The problem:
Answer these questions from the text below on Multimedia's fiscal 2005 first quarter.
1. How much revenue did Multimedia generate in Q1 2005?
2. How many C-TILG player terminals were installed in November?
3. Why did research and development expense rise in the December 31, 2004 quarter?

Fiscal 2005 First Quarter Review:
Multimedia generated revenue in Q1 2005 of $39.2 million, an increase of 13.7% compared to Q1 2004, primarily resulting from an increase in the installed base of player terminals in the C-TILG and charity markets. The Company's first-quarter 2004 results benefited from the sale of 239 player terminals, compared to the sale of 43 player terminals in the first quarter of 2005. First-quarter 2005 EBITDA (earnings before interest, taxes, depreciation and amortization), rose 10.8% to $21.5 million, from $19.4 million in the fiscal 2004 first quarter.
Multimedia's combined installed base of Class II, C-TILG and charity player terminals as of December 31, 2004 was 16,179 units, an increase of 5,458 units, or 50.9%, from 10,721 units as of December 31, 2003. This total was also 2,775 units higher (including the removal of 141 Legacy units) than the installed base as of September 30, 2004, reflecting installations during the quarter ended December 31, 2004 of 1,034 player terminals in Class II or charity facilities, and the installation of 2,864 C-TILG player terminals in November. These installations were partially offset by the removal of 1,123 player terminals during the quarter, primarily from Oklahoma facilities.
As a result of these incremental placements, and more significantly, the continued impact in Oklahoma from competitors' games, Multimedia's fiscal 2005 first quarter blended average hold per day across its network declined to a level below the blended average hold per day generated in the fiscal 2004 fourth quarter. Over time, we expect this trend to reverse as we convert our large installed base of player terminals in Oklahoma to games approved under the tribal-state compact in that jurisdiction.
The table below sets forth Multimedia's end-of-period installed player terminal base by product line or market for each of the five most recent fiscal quarters. Total Other Gaming Units includes unit placements in the charity bingo and C-TILG markets.
Class III Quarter Reel Time Total Washington Total Other Ended Bingo Legacy Class II Units State Gaming Units ----------- --------- ------ --------------- ----------- ------------- 12/31/2004 9,857 705 10,562 3,836 5,617 9/30/2004 9,805 846 10,651 3,583 2,753 6/30/2004 8,686 1,009 9,695 3,180 1,996 3/31/2004 8,862 1,171 10,033 3,074 1,573 12/31/2003 8,842 1,290 10,132 3,005 589
Total Other Gaming Units as of December 31, 2004 included 3,380 C-TILG units installed at two tribal customers' casinos in California. As of today, the Company is no longer running the C-TILG gaming system and player terminals, and now has approximately 2,500 Reel Time Bingo 2.0 ("RTB 2.0") player terminals installed at the two California tribal customers' casinos and has 900 of the original C-TILG units presently in storage. Furthermore, the tribal gaming agency of one of these California tribes has asked Multimedia to modify RTB 2.0 based on the recent approval of another company's Class II game by the National Indian Gaming Commission ("NIGC"). As is customary and routine, Multimedia is customizing RTB 2.0 to comply with this request, and will likely further modify the game when the NIGC's classification of games process is completed later this year.
Research and development expense in the December 31, 2004 quarter increased by 51.8% to $4.1 million, from $2.7 million for the December 2003 quarter. The increase is due to an increase in the number of employees in Multimedia's technical development groups, which are focused on developing new gaming products, systems and content for the Class II, Class III, commercial casino, charity, lottery, and other markets Multimedia may enter.

Given entries:
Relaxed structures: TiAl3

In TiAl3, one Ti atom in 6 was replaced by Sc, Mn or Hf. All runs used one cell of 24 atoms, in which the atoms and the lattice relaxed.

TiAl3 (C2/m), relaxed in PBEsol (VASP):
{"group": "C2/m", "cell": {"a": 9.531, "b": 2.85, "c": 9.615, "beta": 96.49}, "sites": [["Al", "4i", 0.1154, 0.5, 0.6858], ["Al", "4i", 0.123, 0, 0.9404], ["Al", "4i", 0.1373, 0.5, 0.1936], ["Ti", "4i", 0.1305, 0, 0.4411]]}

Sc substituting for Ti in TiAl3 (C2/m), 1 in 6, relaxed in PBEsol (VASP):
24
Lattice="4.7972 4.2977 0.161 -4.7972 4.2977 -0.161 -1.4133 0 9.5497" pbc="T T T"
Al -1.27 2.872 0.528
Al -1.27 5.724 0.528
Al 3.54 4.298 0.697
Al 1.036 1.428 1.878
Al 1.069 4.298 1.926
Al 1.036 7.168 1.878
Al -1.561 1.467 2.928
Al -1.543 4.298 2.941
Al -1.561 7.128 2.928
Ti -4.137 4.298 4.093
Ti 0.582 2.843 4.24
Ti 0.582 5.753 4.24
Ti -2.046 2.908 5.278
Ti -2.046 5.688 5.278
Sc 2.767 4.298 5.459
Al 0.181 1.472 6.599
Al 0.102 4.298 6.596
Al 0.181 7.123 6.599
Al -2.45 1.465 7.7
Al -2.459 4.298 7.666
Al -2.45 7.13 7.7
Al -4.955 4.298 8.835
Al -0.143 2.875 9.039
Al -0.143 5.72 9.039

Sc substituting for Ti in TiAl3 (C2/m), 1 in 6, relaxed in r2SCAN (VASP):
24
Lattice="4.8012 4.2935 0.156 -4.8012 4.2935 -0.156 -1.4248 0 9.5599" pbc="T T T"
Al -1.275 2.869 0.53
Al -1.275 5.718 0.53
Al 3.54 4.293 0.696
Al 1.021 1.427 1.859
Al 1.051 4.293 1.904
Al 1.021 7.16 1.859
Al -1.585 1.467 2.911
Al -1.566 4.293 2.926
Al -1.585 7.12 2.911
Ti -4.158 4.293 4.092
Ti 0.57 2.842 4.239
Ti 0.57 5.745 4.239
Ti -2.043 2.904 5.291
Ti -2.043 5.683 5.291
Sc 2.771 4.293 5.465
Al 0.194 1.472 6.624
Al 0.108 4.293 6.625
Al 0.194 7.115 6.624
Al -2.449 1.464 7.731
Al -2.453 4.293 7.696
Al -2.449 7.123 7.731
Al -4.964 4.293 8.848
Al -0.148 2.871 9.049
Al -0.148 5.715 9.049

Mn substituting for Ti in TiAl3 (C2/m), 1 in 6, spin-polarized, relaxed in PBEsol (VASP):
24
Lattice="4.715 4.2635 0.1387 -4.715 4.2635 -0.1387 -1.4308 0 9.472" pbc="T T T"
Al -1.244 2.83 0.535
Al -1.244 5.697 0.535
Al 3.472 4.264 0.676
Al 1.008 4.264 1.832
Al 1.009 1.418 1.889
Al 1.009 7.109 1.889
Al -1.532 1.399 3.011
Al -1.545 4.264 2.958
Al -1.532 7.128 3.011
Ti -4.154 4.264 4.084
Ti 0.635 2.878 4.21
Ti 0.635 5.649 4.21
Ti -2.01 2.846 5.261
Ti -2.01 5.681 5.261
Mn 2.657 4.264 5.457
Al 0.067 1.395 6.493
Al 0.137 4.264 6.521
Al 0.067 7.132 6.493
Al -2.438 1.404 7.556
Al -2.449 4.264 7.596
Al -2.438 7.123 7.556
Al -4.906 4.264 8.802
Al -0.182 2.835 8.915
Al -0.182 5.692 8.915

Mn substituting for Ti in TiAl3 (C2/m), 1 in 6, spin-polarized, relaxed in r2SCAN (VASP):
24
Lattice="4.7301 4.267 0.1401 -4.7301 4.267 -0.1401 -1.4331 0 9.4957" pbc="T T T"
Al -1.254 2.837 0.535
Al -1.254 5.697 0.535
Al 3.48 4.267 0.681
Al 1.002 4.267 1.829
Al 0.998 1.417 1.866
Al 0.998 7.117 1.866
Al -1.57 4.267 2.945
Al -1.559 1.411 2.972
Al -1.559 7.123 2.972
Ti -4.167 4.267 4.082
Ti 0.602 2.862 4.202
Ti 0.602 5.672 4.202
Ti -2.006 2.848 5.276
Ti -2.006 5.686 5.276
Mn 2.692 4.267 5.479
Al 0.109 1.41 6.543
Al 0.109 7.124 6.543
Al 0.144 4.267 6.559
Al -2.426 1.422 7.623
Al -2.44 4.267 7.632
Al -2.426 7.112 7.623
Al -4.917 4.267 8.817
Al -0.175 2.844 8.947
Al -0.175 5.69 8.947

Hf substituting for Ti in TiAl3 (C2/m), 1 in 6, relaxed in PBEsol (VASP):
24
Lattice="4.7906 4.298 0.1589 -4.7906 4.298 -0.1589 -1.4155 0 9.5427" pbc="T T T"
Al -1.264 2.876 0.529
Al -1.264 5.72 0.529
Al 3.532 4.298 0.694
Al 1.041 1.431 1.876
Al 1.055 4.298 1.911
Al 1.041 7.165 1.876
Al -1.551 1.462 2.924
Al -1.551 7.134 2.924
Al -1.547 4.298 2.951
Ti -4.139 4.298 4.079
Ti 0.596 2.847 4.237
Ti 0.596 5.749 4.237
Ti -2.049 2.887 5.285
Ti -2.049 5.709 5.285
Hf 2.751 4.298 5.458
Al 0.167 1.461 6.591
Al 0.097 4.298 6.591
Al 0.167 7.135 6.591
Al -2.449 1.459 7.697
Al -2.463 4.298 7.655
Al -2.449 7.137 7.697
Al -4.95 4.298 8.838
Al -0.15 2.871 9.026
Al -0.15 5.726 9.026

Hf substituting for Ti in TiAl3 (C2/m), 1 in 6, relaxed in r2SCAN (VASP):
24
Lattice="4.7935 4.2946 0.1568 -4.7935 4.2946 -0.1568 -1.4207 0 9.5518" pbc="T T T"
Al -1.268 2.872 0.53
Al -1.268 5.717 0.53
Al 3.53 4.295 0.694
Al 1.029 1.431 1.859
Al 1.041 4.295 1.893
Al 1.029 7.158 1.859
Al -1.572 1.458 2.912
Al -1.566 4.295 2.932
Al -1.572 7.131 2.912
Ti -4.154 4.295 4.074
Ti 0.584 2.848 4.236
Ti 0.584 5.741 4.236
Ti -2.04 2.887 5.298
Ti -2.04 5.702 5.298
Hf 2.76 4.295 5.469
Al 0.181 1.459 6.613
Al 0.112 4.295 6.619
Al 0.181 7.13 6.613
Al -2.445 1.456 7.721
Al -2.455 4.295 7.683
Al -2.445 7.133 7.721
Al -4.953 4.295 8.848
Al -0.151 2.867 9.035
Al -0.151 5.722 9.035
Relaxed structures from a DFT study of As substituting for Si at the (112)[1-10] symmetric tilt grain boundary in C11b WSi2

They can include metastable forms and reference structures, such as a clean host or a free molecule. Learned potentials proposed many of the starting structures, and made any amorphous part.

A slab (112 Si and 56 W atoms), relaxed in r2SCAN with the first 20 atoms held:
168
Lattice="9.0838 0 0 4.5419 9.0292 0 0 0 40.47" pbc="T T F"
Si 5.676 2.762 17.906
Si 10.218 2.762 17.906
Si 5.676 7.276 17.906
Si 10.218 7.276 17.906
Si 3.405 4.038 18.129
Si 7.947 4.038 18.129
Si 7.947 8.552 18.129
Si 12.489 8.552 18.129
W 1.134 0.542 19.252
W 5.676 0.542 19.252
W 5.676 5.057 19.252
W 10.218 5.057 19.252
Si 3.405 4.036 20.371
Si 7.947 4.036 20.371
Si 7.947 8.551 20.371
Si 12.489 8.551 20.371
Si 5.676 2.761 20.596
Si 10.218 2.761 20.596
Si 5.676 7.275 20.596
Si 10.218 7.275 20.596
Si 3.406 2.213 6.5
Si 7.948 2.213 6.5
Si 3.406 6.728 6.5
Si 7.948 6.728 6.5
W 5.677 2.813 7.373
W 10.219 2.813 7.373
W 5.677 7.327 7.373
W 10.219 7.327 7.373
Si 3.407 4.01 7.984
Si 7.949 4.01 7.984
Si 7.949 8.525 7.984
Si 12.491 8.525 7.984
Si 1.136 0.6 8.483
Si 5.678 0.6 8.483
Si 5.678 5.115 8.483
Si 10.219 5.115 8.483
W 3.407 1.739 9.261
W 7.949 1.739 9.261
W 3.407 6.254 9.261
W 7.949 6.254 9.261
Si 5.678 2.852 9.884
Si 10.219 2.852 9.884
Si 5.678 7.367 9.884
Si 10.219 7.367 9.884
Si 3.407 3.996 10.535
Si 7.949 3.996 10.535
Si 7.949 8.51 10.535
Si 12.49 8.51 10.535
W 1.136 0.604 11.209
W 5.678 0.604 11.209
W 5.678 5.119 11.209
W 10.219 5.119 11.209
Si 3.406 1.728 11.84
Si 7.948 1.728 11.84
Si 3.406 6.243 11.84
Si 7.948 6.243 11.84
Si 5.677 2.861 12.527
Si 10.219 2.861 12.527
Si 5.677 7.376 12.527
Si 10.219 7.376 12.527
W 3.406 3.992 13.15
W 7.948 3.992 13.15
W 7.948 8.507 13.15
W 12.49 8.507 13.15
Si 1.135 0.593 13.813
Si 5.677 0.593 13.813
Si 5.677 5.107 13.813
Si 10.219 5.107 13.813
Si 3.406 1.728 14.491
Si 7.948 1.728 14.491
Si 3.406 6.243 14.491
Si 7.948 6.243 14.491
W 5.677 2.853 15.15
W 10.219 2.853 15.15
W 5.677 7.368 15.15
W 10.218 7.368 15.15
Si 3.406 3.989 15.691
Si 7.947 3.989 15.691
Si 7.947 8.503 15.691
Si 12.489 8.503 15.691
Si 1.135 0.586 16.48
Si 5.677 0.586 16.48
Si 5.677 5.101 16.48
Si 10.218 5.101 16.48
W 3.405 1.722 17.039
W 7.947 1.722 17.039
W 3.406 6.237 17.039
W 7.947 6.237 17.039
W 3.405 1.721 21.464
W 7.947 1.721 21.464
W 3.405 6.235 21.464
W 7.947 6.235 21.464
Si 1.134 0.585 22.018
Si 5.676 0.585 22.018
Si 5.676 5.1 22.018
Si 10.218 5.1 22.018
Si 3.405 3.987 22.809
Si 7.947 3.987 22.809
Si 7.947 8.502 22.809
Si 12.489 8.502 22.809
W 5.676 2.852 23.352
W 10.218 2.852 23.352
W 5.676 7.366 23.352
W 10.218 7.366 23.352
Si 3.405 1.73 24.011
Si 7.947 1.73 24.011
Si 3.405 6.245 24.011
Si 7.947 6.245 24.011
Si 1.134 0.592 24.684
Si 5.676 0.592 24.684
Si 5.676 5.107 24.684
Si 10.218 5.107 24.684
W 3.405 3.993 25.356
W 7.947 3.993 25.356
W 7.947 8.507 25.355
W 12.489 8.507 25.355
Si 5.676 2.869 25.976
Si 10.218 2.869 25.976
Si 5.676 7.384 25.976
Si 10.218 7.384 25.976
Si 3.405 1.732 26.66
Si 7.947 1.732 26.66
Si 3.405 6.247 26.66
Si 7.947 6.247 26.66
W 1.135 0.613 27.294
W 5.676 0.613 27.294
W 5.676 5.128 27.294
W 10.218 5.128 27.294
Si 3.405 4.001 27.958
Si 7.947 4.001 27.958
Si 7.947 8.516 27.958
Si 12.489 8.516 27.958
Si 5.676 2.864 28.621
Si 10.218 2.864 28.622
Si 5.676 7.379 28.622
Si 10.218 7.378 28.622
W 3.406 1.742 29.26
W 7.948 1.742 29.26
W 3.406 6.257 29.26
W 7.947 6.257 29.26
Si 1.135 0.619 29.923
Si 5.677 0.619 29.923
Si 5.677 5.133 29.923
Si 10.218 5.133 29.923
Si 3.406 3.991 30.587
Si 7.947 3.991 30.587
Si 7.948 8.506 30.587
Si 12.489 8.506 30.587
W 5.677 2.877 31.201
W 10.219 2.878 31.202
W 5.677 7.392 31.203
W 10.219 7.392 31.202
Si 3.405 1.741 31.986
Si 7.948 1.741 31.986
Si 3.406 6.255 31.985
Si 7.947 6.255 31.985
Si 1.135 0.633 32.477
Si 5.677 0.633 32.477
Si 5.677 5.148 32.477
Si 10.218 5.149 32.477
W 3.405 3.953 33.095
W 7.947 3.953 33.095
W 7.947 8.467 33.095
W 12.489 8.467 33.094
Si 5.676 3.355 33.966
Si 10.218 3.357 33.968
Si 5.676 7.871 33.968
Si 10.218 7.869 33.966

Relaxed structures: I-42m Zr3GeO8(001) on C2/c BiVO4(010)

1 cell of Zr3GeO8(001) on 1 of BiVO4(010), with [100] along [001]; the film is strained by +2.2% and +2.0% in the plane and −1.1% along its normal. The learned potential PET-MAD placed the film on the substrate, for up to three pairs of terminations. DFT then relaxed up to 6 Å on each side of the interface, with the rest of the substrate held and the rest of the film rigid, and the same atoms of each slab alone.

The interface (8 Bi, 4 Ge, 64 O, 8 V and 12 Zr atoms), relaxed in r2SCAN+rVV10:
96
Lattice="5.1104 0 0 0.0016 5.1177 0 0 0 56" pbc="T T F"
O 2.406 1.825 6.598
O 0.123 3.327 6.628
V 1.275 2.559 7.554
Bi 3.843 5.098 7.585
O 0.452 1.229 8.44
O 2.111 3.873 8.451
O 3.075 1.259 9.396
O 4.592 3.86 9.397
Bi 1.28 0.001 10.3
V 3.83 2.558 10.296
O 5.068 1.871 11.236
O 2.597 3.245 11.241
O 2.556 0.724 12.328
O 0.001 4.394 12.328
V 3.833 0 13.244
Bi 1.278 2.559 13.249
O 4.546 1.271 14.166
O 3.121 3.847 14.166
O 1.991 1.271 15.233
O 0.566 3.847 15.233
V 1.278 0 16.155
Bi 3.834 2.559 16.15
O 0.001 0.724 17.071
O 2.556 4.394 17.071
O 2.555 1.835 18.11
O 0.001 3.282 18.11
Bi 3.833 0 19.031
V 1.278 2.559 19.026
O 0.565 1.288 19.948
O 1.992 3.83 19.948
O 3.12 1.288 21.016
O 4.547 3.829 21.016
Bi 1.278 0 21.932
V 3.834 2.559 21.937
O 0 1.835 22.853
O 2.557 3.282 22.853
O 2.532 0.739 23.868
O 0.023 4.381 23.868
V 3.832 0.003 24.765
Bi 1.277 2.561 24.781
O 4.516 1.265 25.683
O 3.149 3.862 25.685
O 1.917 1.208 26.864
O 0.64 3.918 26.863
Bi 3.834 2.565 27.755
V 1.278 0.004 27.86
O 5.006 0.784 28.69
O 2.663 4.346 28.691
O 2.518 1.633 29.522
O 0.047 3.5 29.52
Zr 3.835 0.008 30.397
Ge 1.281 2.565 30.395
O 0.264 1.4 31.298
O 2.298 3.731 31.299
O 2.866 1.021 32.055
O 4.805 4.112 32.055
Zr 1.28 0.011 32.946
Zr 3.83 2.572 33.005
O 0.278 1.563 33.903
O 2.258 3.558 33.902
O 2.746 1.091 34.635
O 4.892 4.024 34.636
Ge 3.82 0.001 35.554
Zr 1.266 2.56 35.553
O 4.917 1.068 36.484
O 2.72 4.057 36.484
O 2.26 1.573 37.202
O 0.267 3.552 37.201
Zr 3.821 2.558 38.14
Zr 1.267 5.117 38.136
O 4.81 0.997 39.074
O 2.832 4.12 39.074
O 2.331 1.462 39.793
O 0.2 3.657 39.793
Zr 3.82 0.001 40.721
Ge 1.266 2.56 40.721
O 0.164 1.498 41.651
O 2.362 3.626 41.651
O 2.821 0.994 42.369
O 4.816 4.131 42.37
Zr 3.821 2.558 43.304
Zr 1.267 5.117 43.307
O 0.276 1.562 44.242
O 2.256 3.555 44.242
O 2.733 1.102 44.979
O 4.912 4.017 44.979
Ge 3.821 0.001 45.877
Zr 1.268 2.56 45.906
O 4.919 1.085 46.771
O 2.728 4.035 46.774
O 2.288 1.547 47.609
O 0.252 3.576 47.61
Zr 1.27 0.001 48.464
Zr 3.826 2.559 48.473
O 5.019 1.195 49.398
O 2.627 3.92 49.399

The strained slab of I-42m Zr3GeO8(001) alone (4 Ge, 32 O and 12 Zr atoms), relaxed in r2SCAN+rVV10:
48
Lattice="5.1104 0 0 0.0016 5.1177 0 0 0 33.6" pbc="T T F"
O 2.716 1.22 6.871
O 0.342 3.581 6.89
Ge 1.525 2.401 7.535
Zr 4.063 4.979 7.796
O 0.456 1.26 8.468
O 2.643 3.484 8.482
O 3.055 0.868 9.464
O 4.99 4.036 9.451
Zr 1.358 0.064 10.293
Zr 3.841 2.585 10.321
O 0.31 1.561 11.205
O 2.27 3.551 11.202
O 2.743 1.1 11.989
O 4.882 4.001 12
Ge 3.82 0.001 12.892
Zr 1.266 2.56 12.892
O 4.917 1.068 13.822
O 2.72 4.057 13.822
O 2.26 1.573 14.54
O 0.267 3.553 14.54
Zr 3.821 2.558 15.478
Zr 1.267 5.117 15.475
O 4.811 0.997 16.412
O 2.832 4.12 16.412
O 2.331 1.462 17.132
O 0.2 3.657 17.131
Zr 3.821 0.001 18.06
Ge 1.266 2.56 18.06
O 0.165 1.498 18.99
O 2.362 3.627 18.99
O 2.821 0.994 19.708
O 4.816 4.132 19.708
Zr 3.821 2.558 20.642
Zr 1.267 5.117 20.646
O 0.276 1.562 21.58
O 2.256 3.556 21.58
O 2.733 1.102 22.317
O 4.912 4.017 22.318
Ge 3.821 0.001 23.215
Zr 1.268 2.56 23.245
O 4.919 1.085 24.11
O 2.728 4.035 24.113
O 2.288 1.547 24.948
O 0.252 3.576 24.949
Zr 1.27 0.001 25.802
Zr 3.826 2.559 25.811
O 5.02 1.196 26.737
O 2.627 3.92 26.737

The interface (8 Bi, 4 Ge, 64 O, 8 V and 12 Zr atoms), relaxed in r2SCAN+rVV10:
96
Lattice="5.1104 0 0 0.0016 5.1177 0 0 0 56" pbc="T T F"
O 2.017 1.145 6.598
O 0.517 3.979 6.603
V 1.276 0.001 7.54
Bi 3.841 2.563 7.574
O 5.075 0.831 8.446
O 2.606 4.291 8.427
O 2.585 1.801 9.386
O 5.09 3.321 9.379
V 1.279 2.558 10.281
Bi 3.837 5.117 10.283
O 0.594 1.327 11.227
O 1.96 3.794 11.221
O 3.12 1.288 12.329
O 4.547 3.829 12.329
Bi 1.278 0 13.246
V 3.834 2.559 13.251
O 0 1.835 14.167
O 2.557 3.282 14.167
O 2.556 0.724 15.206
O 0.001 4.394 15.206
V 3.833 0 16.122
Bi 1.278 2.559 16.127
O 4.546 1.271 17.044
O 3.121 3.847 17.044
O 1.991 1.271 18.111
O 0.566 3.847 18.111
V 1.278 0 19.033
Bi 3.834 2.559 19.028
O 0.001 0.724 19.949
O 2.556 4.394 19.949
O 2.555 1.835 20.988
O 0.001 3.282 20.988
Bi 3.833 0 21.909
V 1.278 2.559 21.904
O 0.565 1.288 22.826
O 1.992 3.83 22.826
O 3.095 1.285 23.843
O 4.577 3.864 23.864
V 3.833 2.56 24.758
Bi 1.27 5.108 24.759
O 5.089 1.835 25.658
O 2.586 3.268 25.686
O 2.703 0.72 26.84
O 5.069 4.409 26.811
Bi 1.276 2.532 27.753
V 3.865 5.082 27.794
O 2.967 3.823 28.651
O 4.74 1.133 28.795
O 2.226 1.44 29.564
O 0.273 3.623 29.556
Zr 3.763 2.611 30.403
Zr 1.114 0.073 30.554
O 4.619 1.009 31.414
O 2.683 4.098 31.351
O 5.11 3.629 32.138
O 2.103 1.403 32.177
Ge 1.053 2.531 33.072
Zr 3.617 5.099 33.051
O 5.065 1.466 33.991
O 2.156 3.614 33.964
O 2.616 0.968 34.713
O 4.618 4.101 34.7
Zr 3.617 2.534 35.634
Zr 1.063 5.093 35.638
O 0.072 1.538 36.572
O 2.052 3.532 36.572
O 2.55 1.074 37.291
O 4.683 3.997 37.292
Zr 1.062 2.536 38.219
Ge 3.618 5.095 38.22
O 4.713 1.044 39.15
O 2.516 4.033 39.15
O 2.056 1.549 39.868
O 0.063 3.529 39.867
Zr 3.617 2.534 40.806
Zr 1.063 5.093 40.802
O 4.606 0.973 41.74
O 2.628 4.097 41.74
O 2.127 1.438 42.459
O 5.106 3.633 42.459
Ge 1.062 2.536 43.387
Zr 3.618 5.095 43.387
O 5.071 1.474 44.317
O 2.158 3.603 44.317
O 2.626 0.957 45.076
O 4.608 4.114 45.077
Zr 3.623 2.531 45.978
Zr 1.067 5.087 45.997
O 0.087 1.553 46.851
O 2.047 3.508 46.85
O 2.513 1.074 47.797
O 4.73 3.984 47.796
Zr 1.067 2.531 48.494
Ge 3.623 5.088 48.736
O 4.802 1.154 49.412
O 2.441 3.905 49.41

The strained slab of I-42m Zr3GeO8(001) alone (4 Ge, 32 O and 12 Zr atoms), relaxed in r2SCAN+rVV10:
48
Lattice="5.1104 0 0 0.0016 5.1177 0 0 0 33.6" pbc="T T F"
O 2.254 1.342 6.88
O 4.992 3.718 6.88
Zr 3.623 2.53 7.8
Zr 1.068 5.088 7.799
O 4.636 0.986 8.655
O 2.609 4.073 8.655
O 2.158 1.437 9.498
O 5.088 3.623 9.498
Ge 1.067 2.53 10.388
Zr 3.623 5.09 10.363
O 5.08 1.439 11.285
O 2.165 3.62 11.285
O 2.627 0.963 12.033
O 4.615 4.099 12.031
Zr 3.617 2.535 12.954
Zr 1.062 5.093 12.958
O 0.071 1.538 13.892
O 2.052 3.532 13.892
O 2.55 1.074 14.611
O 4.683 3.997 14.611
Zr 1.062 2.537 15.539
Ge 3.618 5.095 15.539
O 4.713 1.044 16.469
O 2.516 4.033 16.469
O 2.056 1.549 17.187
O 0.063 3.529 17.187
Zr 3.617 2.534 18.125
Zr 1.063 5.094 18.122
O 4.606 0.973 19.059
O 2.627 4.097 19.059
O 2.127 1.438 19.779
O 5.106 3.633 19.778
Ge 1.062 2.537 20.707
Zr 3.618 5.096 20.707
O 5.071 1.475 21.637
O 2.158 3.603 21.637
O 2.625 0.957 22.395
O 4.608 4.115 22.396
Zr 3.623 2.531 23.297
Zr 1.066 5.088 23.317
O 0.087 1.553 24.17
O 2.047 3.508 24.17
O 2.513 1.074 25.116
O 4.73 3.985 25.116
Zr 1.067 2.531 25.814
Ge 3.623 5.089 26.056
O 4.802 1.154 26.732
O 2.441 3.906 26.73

Completed task:
1. $39.2 million.
2. 2,864 terminals.
3. The number of employees in Multimedia's technical development groups increased.